The corollary of this is that a well-design natural language system will move like we do.
Today, we have a new graphical version of that, designed to note and reflect the body language of the conversant. Its name is Ellie.
A webcam and a game controller track eye directions, run some facial recognition software to chart expressions, and do the same with body positions. While the system is being trained in realtime in its early days, this training goes towards the video mapping input to the system’s output, just as any NLP system (such as Siri or Watson was designed, and exactly as we do our work at Geppetto Labs). It’s being trained on how to read people.
But there’s a missing part here, which I will guess the good Mr. Stan Rizzo is considering, which is generation of response movement in real time.
How the character moves, how the robot moves, is a key component.
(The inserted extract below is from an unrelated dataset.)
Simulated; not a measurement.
{"material": "amorphous SiO₂/largely crystalline HfO₂ with an oxide layer of 50% B and 50% In", "family": "dipole layers between amorphous silica and largely crystalline hafnia", "design": {"dopant": "B", "codopant": "In", "share": 50}, "added_cations_1e14_per_cm2": {"B": 3.63, "In": 3.63}, "method": "Learned potentials made this structure. NEP89 quenched the two films, and PET-MAD relaxed them, and then, with every mass set to 25 u, melted the middle of the stack at 5000 K, held it at 3200 K for 4.5 ps, cooled it to 1400 K in 9 ps and then to 100 K, and relaxed it. r²SCAN at 500 eV (PAW, Γ point, dipole correction) then relaxed it for up to 12 steps, towards 0.12 eV/Å. Atoms tagged 0 stayed where the potentials put them, and those tagged 2 moved as one body. The undoped stacks' and crystalline oxides' values were calculated beforehand in the DFT code, with the same PAW files. A threshold shift is the vacuum step of a blank, which is the same stack with a layer of HfO₂, less this stack's.", "check_against_measurements": "This method missed its check: for six elements, differences between mean shifts were 0.32 V off, where 0.25 was allowed and predicting no change gives 0.44. That supports a large change's direction, and not its size. The other quantities are unchecked. No measured shift was compared for B. No measured shift was compared for In.", "limits": "There is no silicon channel, gate metal or fixed charge, and the layer was put at the interface by hand. The potentials have no explicit long-range electrostatics. PET-MAD's energies favour large dipoles more than r²SCAN's do, so it probably exaggerates differences between layers. The slab's free faces can set its gap. The melt's height is fixed by an assumed volume for each oxide, which the added thickness mostly repeats.", "note": "This is one small glass. Its step scatters from glass to glass by 0.6 to 1.2 V, depending on the layer, so only the mean of many is a prediction. A state's shares are as the DFT code divides it among the atoms, and another division would give other shares.", "zero_of_the_shifts": "The blank only adds HfO₂ to HfO₂, which should shift nothing, yet its vacuum step lies 0.26 ± 0.05 V from that of the stack with no layer, for an unknown cause. So the zero of these shifts is unsure by about that much, and those from the blank were mostly more negative than the measured ones. This layer's mean shift is negative from the blank and positive from the stack with no layer, so the calculation doesn't show which way it moves a threshold.", "threshold_shift_of_all_cells_V": {"mean": -0.071, "standard_error": 0.074, "cells": 126, "mean_from_the_stack_with_no_layer": 0.189}, "r2SCAN": {"vacuum_step_hafnia_less_silica_eV": 0.212, "slab_gap_eV": 2.967, "highest_filled_state_shares": {"O": 0.95, "Si": 0.0, "Hf": 0.05, "In": 0.0, "B": 0.0}, "lowest_empty_state_shares": {"O": 0.56, "Si": 0.06, "Hf": 0.05, "In": 0.33, "B": 0.01}, "threshold_shift_V": -1.901, "largest_force_left_eV_per_angstrom": 0.088, "dopants": {"B": {"effective_coordination_number": 2.98, "oxygen_bond_angstrom": 1.375, "share_of_its_oxygens_on_Si": 0.17, "share_of_its_oxygens_on_Hf": 0.5}, "In": {"effective_coordination_number": 4.61, "oxygen_bond_angstrom": 2.141, "share_of_its_oxygens_on_Si": 0.21, "share_of_its_oxygens_on_Hf": 0.63}}, "Si_O_Si_bridges": 46, "oxygens_on_one_Si": 4, "O_O_bonds": 0}, "structure_from_the_learned_potentials": {"cell_angstrom": [10.5, 10.5, 29.0], "elements": "O O O O O O O O O Si O O Si Si O Si Si Si O O O O O O O Si O O O O O Si O O O O O O O O O O Si Si Si O Si O O O Si O O O Si Si O O Si Si Si O Si O Si Si O O Si O Si Si O Hf O O O O O O O Hf Hf O O O Hf Hf O Hf O O O Hf Hf O Hf O O O Hf O O O O O O Hf O O O O Hf O O Hf O Hf Hf O O O O Hf O Hf O O O O O Hf O Hf Hf O Hf Hf O Hf O Hf O O O O In O In O O O O B O B O O O In In B B O", "tags": "10010001001010111010110111011000110111100011001000000010111011111011000022212112122111212112221111111212121121222111112212211211122222122122212211111111111111111111", "positions_angstrom": [[2.919, 2.211, 10.446], [7.977, 2.748, 6.98], [0.426, 9.484, 7.562], [1.505, 1.675, 12.555], [2.584, 2.646, 5.852], [4.185, 0.449, 6.313], [9.515, 9.741, 5.375], [1.523, 5.453, 9.965], [2.039, 4.202, 7.878], [7.746, 1.691, 8.175], [9.723, 0.47, 12.021], [6.371, 1.012, 7.718], [2.291, 0.972, 9.568], [0.568, 9.525, 5.936], [6.888, 5.944, 15.302], [5.331, 5.115, 9.804], [0.839, 4.668, 11.222], [9.56, 9.828, 8.35], [5.348, 0.634, 10.218], [1.297, 8.131, 5.438], [8.507, 6.157, 10.271], [3.074, 10.08, 9.769], [8.597, 4.931, 5.738], [9.071, 8.148, 12.035], [7.554, 2.013, 9.764], [2.681, 2.634, 12.003], [0.085, 3.268, 6.35], [8.033, 5.752, 12.858], [5.66, 4.599, 13.24], [8.351, 9.051, 7.594], [9.152, 0.88, 8.18], [5.559, 10.349, 6.971], [4.041, 2.641, 12.857], [10.451, 5.787, 11.954], [2.138, 6.81, 7.614], [0.774, 0.893, 10.095], [9.582, 9.338, 9.874], [6.511, 2.119, 12.116], [2.176, 4.222, 12.129], [9.245, 4.48, 8.322], [2.243, 1.184, 8.004], [7.773, 6.522, 7.689], [8.995, 6.512, 11.798], [5.169, 7.452, 11.832], [9.147, 3.828, 6.814], [1.614, 5.299, 5.555], [5.408, 3.28, 12.246], [8.038, 7.598, 5.353], [1.598, 0.23, 5.602], [6.657, 4.666, 8.949], [1.607, 3.85, 6.36], [4.051, 5.562, 8.872], [10.165, 6.702, 6.718], [6.602, 9.758, 5.832], [6.747, 1.111, 10.851], [1.216, 6.734, 6.279], [0.026, 3.21, 11.109], [5.722, 6.291, 10.84], [4.656, 9.754, 9.704], [2.69, 1.112, 6.435], [7.152, 5.025, 13.994], [3.836, 7.026, 12.659], [8.992, 9.633, 11.344], [4.884, 8.643, 10.81], [0.275, 1.586, 11.472], [8.066, 5.465, 8.87], [5.008, 3.858, 10.788], [7.472, 10.218, 11.283], [8.619, 6.443, 6.316], [5.19, 9.317, 8.203], [2.451, 5.576, 8.626], [8.099, 9.102, 5.982], [5.571, 3.931, 21.83], [4.101, 7.431, 23.217], [2.806, 2.184, 23.592], [6.931, 7.423, 17.691], [5.248, 9.181, 23.643], [9.454, 5.389, 19.635], [6.817, 10.462, 17.88], [8.1, 3.932, 21.64], [7.206, 2.08, 19.941], [6.688, 5.681, 22.121], [1.437, 2.184, 22.118], [1.425, 2.201, 19.965], [9.634, 3.277, 15.427], [3.968, 9.397, 19.512], [1.438, 9.183, 22.115], [2.835, 7.511, 19.551], [10.499, 2.181, 23.644], [2.649, 0.548, 19.457], [2.601, 4.336, 15.161], [2.806, 9.186, 23.59], [2.804, 5.687, 23.591], [4.101, 0.431, 23.22], [7.848, 3.956, 19.417], [6.906, 5.741, 20.017], [0.646, 4.115, 19.398], [4.951, 9.421, 13.926], [1.411, 4.309, 17.598], [6.856, 4.352, 17.736], [3.608, 8.632, 15.175], [2.851, 7.433, 21.633], [9.655, 0.303, 18.059], [5.246, 5.68, 23.643], [1.498, 9.134, 19.913], [8.055, 5.684, 23.597], [9.53, 3.053, 18.662], [3.404, 2.802, 16.685], [0.321, 3.934, 21.831], [6.842, 9.093, 20.002], [0.322, 7.433, 21.83], [10.499, 9.183, 23.643], [9.352, 7.432, 23.223], [4.009, 4.66, 17.346], [1.822, 10.303, 17.668], [5.695, 5.8, 17.168], [1.719, 5.78, 20.017], [0.19, 8.947, 18.134], [4.1, 3.93, 23.221], [8.101, 0.433, 21.638], [1.796, 7.402, 17.832], [8.057, 2.184, 23.598], [8.102, 7.432, 21.639], [2.377, 5.802, 16.636], [4.528, 7.007, 18.528], [6.688, 2.183, 22.123], [3.68, 1.746, 18.343], [4.82, 1.963, 15.73], [4.752, 9.332, 16.609], [2.851, 0.433, 21.634], [5.573, 0.433, 21.831], [9.354, 0.431, 23.221], [0.322, 0.433, 21.827], [1.436, 5.684, 22.117], [5.548, 8.887, 18.418], [5.248, 2.182, 23.647], [6.689, 9.182, 22.12], [8.104, 0.22, 19.433], [5.575, 7.432, 21.83], [9.351, 3.932, 23.224], [8.057, 9.185, 23.596], [8.353, 7.154, 19.483], [2.848, 3.933, 21.636], [10.498, 5.683, 23.645], [1.62, 1.697, 16.31], [0.072, 8.889, 16.028], [6.251, 0.511, 15.925], [9.937, 6.959, 14.826], [8.345, 7.628, 15.935], [9.446, 7.364, 17.764], [9.315, 8.988, 19.695], [4.171, 6.635, 15.666], [1.781, 7.354, 15.152], [1.946, 0.35, 16.397], [6.355, 7.844, 12.904], [0.417, 7.766, 15.302], [8.035, 1.593, 15.69], [2.412, 10.176, 15.34], [7.572, 3.516, 14.307], [3.548, 5.395, 13.778], [10.047, 1.982, 16.922], [6.171, 8.788, 13.9], [8.409, 2.8, 15.134], [7.09, 9.093, 14.887]]}, "structure_after_r2SCAN": {"cell_angstrom": [10.5, 10.5, 29.0], "elements": "O O O O O O O O O Si O O Si Si O Si Si Si O O O O O O O Si O O O O O Si O O O O O O O O O O Si Si Si O Si O O O Si O O O Si Si O O Si Si Si O Si O Si Si O O Si O Si Si O Hf O O O O O O O Hf Hf O O O Hf Hf O Hf O O O Hf Hf O Hf O O O Hf O O O O O O Hf O O O O Hf O O Hf O Hf Hf O O O O Hf O Hf O O O O O Hf O Hf Hf O Hf Hf O Hf O Hf O O O O In O In O O O O B O B O O O In In B B O", "tags": "10010001001010111010110111011000110111100011001000000010111011111011000022212112122111212112221111111212121121222111112212211211122222122122212211111111111111111111", "positions_angstrom": [[2.904, 2.188, 10.421], [7.977, 2.748, 6.98], [0.426, 9.484, 7.562], [1.492, 1.658, 12.532], [2.584, 2.646, 5.852], [4.185, 0.449, 6.313], [9.515, 9.741, 5.375], [1.527, 5.457, 9.95], [2.039, 4.202, 7.878], [7.746, 1.691, 8.175], [9.714, 0.455, 12.003], [6.371, 1.012, 7.718], [2.275, 0.95, 9.566], [0.568, 9.525, 5.936], [6.986, 5.816, 15.176], [5.316, 5.067, 9.8], [0.85, 4.647, 11.196], [9.56, 9.828, 8.35], [5.342, 0.605, 10.207], [1.297, 8.131, 5.438], [8.524, 6.19, 10.235], [3.059, 10.058, 9.763], [8.597, 4.931, 5.738], [9.117, 8.128, 12.017], [7.546, 1.998, 9.759], [2.675, 2.605, 11.981], [0.085, 3.268, 6.35], [8.042, 5.653, 12.732], [5.688, 4.509, 13.18], [8.351, 9.051, 7.594], [9.152, 0.88, 8.18], [5.559, 10.349, 6.971], [4.042, 2.556, 12.802], [10.479, 5.779, 11.903], [2.138, 6.81, 7.614], [0.758, 0.877, 10.081], [9.602, 9.317, 9.859], [6.514, 2.044, 12.1], [2.204, 4.204, 12.069], [9.245, 4.48, 8.322], [2.243, 1.184, 8.004], [7.773, 6.522, 7.689], [9.024, 6.495, 11.775], [5.23, 7.452, 11.804], [9.147, 3.828, 6.814], [1.614, 5.299, 5.555], [5.406, 3.199, 12.209], [8.038, 7.598, 5.353], [1.598, 0.23, 5.602], [6.657, 4.666, 8.949], [1.607, 3.85, 6.36], [4.051, 5.562, 8.872], [10.165, 6.702, 6.718], [6.602, 9.758, 5.832], [6.75, 1.064, 10.831], [1.216, 6.734, 6.279], [0.027, 3.199, 11.081], [5.666, 6.216, 10.866], [4.641, 9.738, 9.696], [2.69, 1.112, 6.435], [7.211, 4.896, 13.879], [3.952, 7.138, 12.774], [9.01, 9.605, 11.332], [4.88, 8.585, 10.746], [0.261, 1.575, 11.461], [8.066, 5.465, 8.87], [5.016, 3.774, 10.738], [7.486, 10.17, 11.221], [8.619, 6.443, 6.316], [5.19, 9.317, 8.203], [2.451, 5.576, 8.626], [8.099, 9.102, 5.982], [5.672, 3.681, 21.566], [4.202, 7.181, 22.954], [2.907, 1.934, 23.328], [7.054, 7.225, 17.491], [5.349, 8.931, 23.379], [9.554, 5.141, 19.399], [6.893, 10.263, 17.638], [8.202, 3.682, 21.376], [7.314, 1.835, 19.676], [6.789, 5.431, 21.857], [1.538, 1.934, 21.854], [1.519, 1.944, 19.702], [9.761, 3.085, 15.193], [4.061, 9.171, 19.256], [1.539, 8.933, 21.851], [2.937, 7.299, 19.321], [10.6, 1.931, 23.38], [2.748, 0.31, 19.196], [2.673, 4.14, 14.981], [2.908, 8.936, 23.326], [2.906, 5.437, 23.327], [4.202, 0.181, 22.956], [7.961, 3.699, 19.151], [6.984, 5.498, 19.71], [0.751, 3.86, 19.174], [5.204, 9.45, 13.796], [1.558, 4.014, 17.38], [6.998, 4.078, 17.454], [3.779, 8.417, 14.879], [2.952, 7.183, 21.369], [9.744, 0.06, 17.776], [5.347, 5.43, 23.379], [1.588, 8.901, 19.652], [8.157, 5.434, 23.333], [9.648, 2.815, 18.392], [3.492, 2.588, 16.45], [0.422, 3.684, 21.567], [6.943, 8.874, 19.744], [0.423, 7.183, 21.566], [10.601, 8.933, 23.379], [9.453, 7.182, 22.959], [4.143, 4.412, 17.148], [1.923, 10.067, 17.4], [5.826, 5.564, 17.039], [1.823, 5.538, 19.74], [0.296, 8.718, 17.886], [4.201, 3.68, 22.957], [8.202, 0.183, 21.374], [1.894, 7.184, 17.6], [8.159, 1.935, 23.334], [8.204, 7.182, 21.375], [2.504, 5.565, 16.512], [4.619, 6.781, 18.319], [6.79, 1.933, 21.859], [3.777, 1.499, 18.079], [4.924, 1.796, 15.481], [4.855, 9.087, 16.363], [2.952, 0.183, 21.37], [5.674, 0.183, 21.567], [9.455, 0.181, 22.958], [0.424, 0.183, 21.563], [1.538, 5.434, 21.853], [5.649, 8.672, 18.172], [5.349, 1.932, 23.384], [6.79, 8.932, 21.856], [8.201, -0.012, 19.175], [5.676, 7.182, 21.566], [9.452, 3.682, 22.96], [8.158, 8.935, 23.332], [8.464, 6.908, 19.238], [2.95, 3.683, 21.372], [10.6, 5.433, 23.381], [1.737, 1.44, 16.006], [0.195, 8.623, 15.768], [6.343, 0.348, 15.698], [10.034, 6.74, 14.539], [8.492, 7.438, 15.736], [9.583, 7.1, 17.521], [9.416, 8.747, 19.43], [4.29, 6.436, 15.522], [1.906, 7.075, 14.894], [2.06, 0.097, 16.124], [6.503, 7.807, 12.753], [0.543, 7.506, 15.031], [8.131, 1.426, 15.444], [2.533, 9.898, 15.08], [7.67, 3.4, 14.14], [3.558, 5.366, 13.699], [10.172, 1.746, 16.657], [6.387, 8.754, 13.758], [8.518, 2.644, 14.928], [7.328, 8.981, 14.724]]}, "run_times": ["melt and quench of 2 cells with the learned potential PET-MAD, 64 runs (164 atoms): 2,041 to 6,182 s each on 4 vCPUs (AMD EPYC, Intel Xeon).", "r²SCAN relaxation, 128 runs (164 atoms): 115 to 1,090 s each on 16 vCPUs (AMD EPYC, Intel Xeon).", "HSE06 single point, 4 runs (164 atoms): 442 to 849 s each on 16 vCPUs (AMD EPYC, Intel Xeon)."]}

Just as natural language has the component parts of understanding and generation (NLU and NLG, respectively) body language has these same input and output cues. At Geppetto Labs we have several characters that we’ve been working on that have this running, and a process I’ll outline next month.
A robot walks into a bar and asks for a screwdriver, and the bartender says, “What is this, some kinda joke?” Personality, like a joke, synchronizes words and body language, linking them together and leaving us. “A Paro walks into a club” is about as bad as I get, and I promise I will not repeat the joke, but I bring it up as an icon of how to build personality: combine the mind and the body.
Natural language interface, when properly designed, is far more than just text.